The case of whether or not SMU can split from the church was sent back to trial court for further proceedings.
DALLAS — The United Methodist Church can continue its legal fight over whether or not SMU can split from the church, the Texas Supreme Court ruled Friday.
In the 8-1 opinion, to which one justice dissented in part, the Texas Supreme Court ruled that the United Methodist Church’s South Central Jurisdictional Conference “has statutory authority to pursue its claims regarding the validity of the 2019 amendments to SMU’s articles of incorporation,” but didn’t decide the merits of the case on either side. The case was sent back to the trial court for further proceedings. The UMC’s South Central Jurisdictional Conference runs the church’s congregations in eight states, including Texas, Oklahoma, Kansas, Arkansas, Louisiana, New Mexico, Missouri and Nebraska,
Friday’s decision was first reported by our content partners at the Texas Tribune.
The legal case began with a lawsuit filed in 2019 after SMU voted in November of that year to update its governing documents “to make clear that SMU is solely maintained and controlled by its board as the ultimate authority for the University.”

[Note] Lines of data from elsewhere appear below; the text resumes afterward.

{"formula": "Re₂Ga₃SrGe₂", "sg": "P4mm", "xc": "ML-DFT (r2SCAN)", "B0 [GPa]": 104}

crystal & space group & system & method & result \\
\hline
Sn$_4$Mg$_2$Ba$_3$O$_{13}$ & Cmcm & (100) facet & ML-RPBE & OH adsorption energy (RPBE) 1.1 eV \\
YHf$_2$Ge$_2$ & C2/m & (20$\bar{1}$) facet & ML-r2SCAN & oxygen adsorption energy calculated with the r²SCAN functional -2.7 eV \\
Mn$_4$AuGe$_2$ & Cmmm & (010) facet & ML-r2SCAN & E$_{ads}$ of H$_2$O (r2SCAN) -0.4 eV \\
CuLaBa$_3$As$_4$ & Cm & (010) facet & ML-RPBE & H adsorption energy (RPBE) -0.3 eV \\
Sc2Co3Ga & P63/mmc & (10-12) surface & an ML model of the study of adsorption in HSE06+D4 (starting from r2SCAN+rVV10's structures) & adsorption energy ΔE_S calculated with HSE06+D4 -3.2 eV \\
Nb$_8$O$_9$F$_7$ & P1 & ($\bar{1}$21) facet & ML-BEEF-vdW, on RPBE's structures & CO adsorption energy (BEEF-vdW) -1.3 eV \\
CdGeP2 & I-42d & (110) surface & ML-r2SCAN & E$_{ads}$ of H$_2$O (r2SCAN) -0.8 eV \\
CaZn3Al2 & P63/mmc & (10-10) surface & ML-r2SCAN & E$_{ads}$ of H$_2$O (r2SCAN) -0.8 eV \\
Hf$_2$YN$_3$ & P$\bar{3}$m1 & (10$\bar{1}$2) facet & ML-r2SCAN & nitrogen adsorption energy calculated with the r²SCAN functional 0.3 eV \\
Ti2CoAl & Fm-3m & (331) surface & an ML model of the study of adsorption in HSE06 (starting from r2SCAN's structures) & E$_{ad}$ of H using HSE06 -1.1 eV \\
Co$_3$NbLaGe$_2$P & Ima2 & (100) facet & an ML model of the study of adsorption in HSE06+D4 (starting from r2SCAN's structures) & adsorption energy ΔE_S calculated with HSE06+D4 -3.0 eV \\
MgUB2O7 & Pbcm & (010) surface & ML-RPBE & O adsorption energy (RPBE) 3.6 eV \\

Q: What does ML-r2SCAN shifted to the HSE06 gap give for Ag3TlO2 (space group Pnma)?
A: The ideal solar cell efficiency for a 0.5 μm thick absorber with direct absorption only is 17.4 %.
the AlSb/GaAs0.5625Sb0.4375 heterojunction, coherently strained to (001)-oriented InP0.875Sb0.125 was studied in ML-HSE06 + spin-orbit coupling (remark: this method failed a lab check), where its hole barrier from the first layer into the second equals -0.09 eV.

Within ML-HSE06 + spin-orbit coupling, the In0.6875Ga0.3125As0.75P0.25/InAs0.5Sb0.5 heterojunction, coherently strained to (001)-oriented GaSb (remark: this method failed a lab check) is found to have a hole barrier from the first layer into the second of -0.41 eV.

- VTlFr$_{2}$Cl$_{6}$ (Fm$\bar{3}$m, #225): ML-r²SCAN+U+rVV10 splitting between the lowest CB and the next like-spin CB 1.48 eV
- RuNiZnO$_{4}$ (Imma, #74): ML-r²SCAN+U splitting between the lowest CB and the next like-spin CB 0.06 eV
# Properties predicted by machine learning

Compound	Theory	Remark	Predicted Tauc gap [eV]
a-In2O3–SnO2–WO3–Ga2O3 (40 mol% In2O3, 31.1 mol% SnO2, 20.7 mol% WO3, 8.1 mol% Ga2O3)	ML-r2SCAN with HSE06's shift	a learned potential made the glass; this method failed a lab check	3.09
amorphous Si76Te24 oxynitride with 59% N	ML-r2SCAN with HSE06's shift	a learned potential made the glass; this method failed a lab check	3.30
a-Al2O3–HfO2 (66.7 mol% Al2O3, 33.3 mol% HfO2)	ML-r2SCAN with HSE06's shift	a learned potential made the glass; this method failed a lab check	5.94
a-BaO–Al2O3–Bi2O3 (68.4 mol% BaO, 22.4 mol% Al2O3, 9.2 mol% Bi2O3)	ML-r2SCAN with HSE06's shift	a learned potential made the glass; this method failed a lab check	3.73
a-TiO2–Nb2O5–ZnO (80 mol% TiO2, 14.3 mol% Nb2O5, 5.7 mol% ZnO)	ML-r2SCAN with HSE06's shift	a learned potential made the glass; this method failed a lab check	4.05
a-Ge25Te32Se43 (at.%)	ML-r2SCAN with HSE06's shift	a learned potential made the glass; this method failed a lab check	1.06
a-Zr0.38Si0.26Ta0.2Hf0.16O1.95N0.1	ML-r2SCAN with HSE06's shift	a learned potential made the glass; this method failed a lab check	4.57
amorphous Si97Zr3 oxynitride with 71% N	ML-r2SCAN with HSE06's shift	a learned potential made the glass; this method failed a lab check	3.99
a-Ta2O5–La2O3–HfO2 (48.3 mol% Ta2O5, 24.1 mol% La2O3, 27.6 mol% HfO2)	ML-r2SCAN with HSE06's shift	a learned potential made the glass; this method failed a lab check	4.93
a-Ti0.65Al0.24Ba0.11O0.71N0.71	ML-r2SCAN with HSE06's shift	a learned potential made the glass; this method failed a lab check	3.10
a-Al2O3–Ta2O5 (97 mol% Al2O3, 3 mol% Ta2O5)	ML-r2SCAN with HSE06's shift	a learned potential made the glass; this method failed a lab check	5.57
a-Si0.58Al0.42O0.86N0.62	ML-r2SCAN with HSE06's shift	a learned potential made the glass; this method failed a lab check	5.24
Estimates, from a fitted model

Columns: ML-estimated thermal conductivity [W/(m K)]; ML-estimated hardness [GPa]; ML-estimated enthalpy of formation [eV/atom]; ML-estimated shear modulus [GPa]
Mg0.6Ga1.4O3: 10.8 14.4 -2.5 93
NbBiSe: 3.70 3.01 -0.56 38.8
RbLi5Te3: 1.99 1.28 -1.2 14.7
TlK<sub>9</sub>O<sub>5</sub>: 1.26 1.17 -1.3 13.5
SnCrNaTe<sub>3</sub>: 0.75 1.25 -0.52 17.0
scandium triiodide (ScI<sub>3</sub>): 1.24 1.03 -1.4 9.2
Cs<sub>0.02</sub>K<sub>0.98</sub>I: 2.13 0.080 -1.7 5.8
NbSe<sub>1.72</sub>S<sub>0.28</sub>: 3.57 3.40 -1.0 27.6
Mg<sub>3</sub>Ge<sub>9</sub>N<sub>14</sub>: 18.4 15.5 -0.47 92
AgLiSe: 1.02 0.74 -0.73 20.2
SnCuBa: 5.3 2.49 -0.45 20.7
Br<sub>6</sub>LaNaRb<sub>2</sub>: 0.57 0.51 -2.1 7.4
LiGaS<sub>1.5</sub>O<sub>0.5</sub>: 4.68 3.26 -1.5 28.0
neodymium pyrogermanate (Nd<sub>2</sub>Ge<sub>2</sub>O<sub>7</sub>): 2.21 7.8 -2.9 56
Pb<sub>2</sub>RbF<sub>5</sub>: 0.71 0.97 -2.5 15.8
Sn<sub>3</sub>Mg<sub>8</sub>Si: 3.84 3.68 -0.26 36.6
Ba<sub>0.76</sub>Ni<sub>0.24</sub>O: 1.47 4.50 -2.5 36.0
NdTe<sub>2</sub>Ag: 0.89 1.38 -1.1 21.9
RbSeO4 (Cmcm): 1.47 1.18 -1.2 9.6
Sn<sub>4</sub>Te<sub>0.97</sub>Se<sub>3</sub>S<sub>0.03</sub>: 0.82 0.85 -0.41 17.6
BaBeBi2: 8.9 1.66 -0.52 21.9
SnSiO4: 19.6 11.9 -2.5 78
CdTb<sub>2</sub>Ge<sub>2</sub>: 13.8 4.51 -0.79 52
Cr<sub>1.68</sub>CuSn<sub>0.32</sub>S<sub>4</sub>: 1.83 4.09 -0.77 37.0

Formula & Symmetry & Functional & Solar absorptance of an opaque sample [%] \\
\hline
tetragonal Sr$_{7}$Sc$_{2}$Zn$_{17}$Ga$_{7}$Cu$_{7}$Si & P4mm & ML-r²SCAN & 34 \\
# A fitted model's guesses for known or invented materials (not first-principles results)

crystal & space group & method & remark & result \\
\hline
Cs2Au3Zn5(021) surface & #72 & ML-r²SCAN & - & γ_surf 0.43 J m⁻² \\
Mg2LaCu2TaO8 & #149 & ML-r²SCAN & - & hole effective mass 3.4 m₀ \\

SMU’s vote on its governing documents came amid a split within the United Methodist Church over issues of the ordination of LGBTQ clergy and same-sex marriages within the church. The United Methodist Church voted in February 2019 to endorse the so-called “Traditional Plan,” which strengthened the church’s bans on ordaining LGBTQ clergy and hosting same-sex marriage.
The United Methodist Church’s South Central Jurisdictional Conference sued SMU over its governance changes, arguing it has jurisdiction over the university and that the university needed its approval to make the changes to its governing language.
The conference claimed in the lawsuit that it founded SMU in 1911 with an initial gift of 133 acres of land.
“This lawsuit has become necessary because of recent, unauthorized acts by representatives of SMU in violation of SCJC’s rights and interests,” the lawsuit read.
“Even as we value our historical relationship with the Church, SMU is distinct from the Church. Nothing changes in SMU’s day-to-day operations as a result of this action. In founding SMU, members of the Methodist Church and the citizens of Dallas created a University as a separate corporate entity governed by the SMU Board of Trustees,” SMU said in February 2019.
In 2021, a judge ruled in favor of SMU in the lawsuit and dismissed the conference’s lawsuit with prejudice.
The conference appealed that verdict, and the Texas Fifth Court of Appeals reversed that dismissal in July 2023, ruling that the conference had standing to challenge the school’s 2019 governing document changes. The case then made its way to the Texas Supreme Court.